What to work on:
**A.** Check three statements against the article on the OIC Treaty: (i) it was published in GAR in March 2020; (ii) French arbitration law allows French courts to act as appointing authority in cases of this type; (iii) the OIC secretary general has fulfilled the appointing role given to him in the treaty. For each, please answer yes if it agrees with the article or no if it does not, and quote the deciding words exactly.
**B.** According to the article on the OIC Treaty, which bird's crow does the French word "Cocorico" stand for?

Text provided:

[Start of section]

Published in GAR on 21 February 2020

Hamid Gharavi of Derains & Gharavi in Paris explains how French arbitration law and courts enable parties instituting arbitrations under the OIC Treaty to avoid a denial of justice“.

“Cocorico! – French approach to the OIC Treaty gives cause to crow” – By Hamid Gharavi 

“Cocorico is both the onomatopoeic term for a rooster’s crow in the French language and slangy shorthand for French national pride. Those instituting arbitration under the OIC Treaty (the Agreement on Promotion, Protection and Guarantee of Investments amongst the Member States of the Organisation of the Islamic Conference) have good cause to crow. This is because French arbitration law permits French courts to serve as appointing authority in cases of this type, thus avoiding injustice to the investor side arising from the failure of the OIC secretary general to fulfill the appointing role conferred on him in the treaty.

[End of section]

Supplied data:
[Start of section]

Machine-learning estimates for real and hypothetical materials (not first-principles results)

formula & symmetry & case & theory & surface energy [J/m²] \\
\hline
Rb4Si4C3 & P21 & (100) surface & ML-r²SCAN & 0.16 \\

[End of section]

Answers below:
**A.**
(i) No: "Published in GAR on 21 February 2020"
(ii) Yes: "French arbitration law permits French courts to serve as appointing authority in cases of this type"
(iii) No: "the failure of the OIC secretary general to fulfill the appointing role conferred on him in the treaty"

**B.** The rooster's.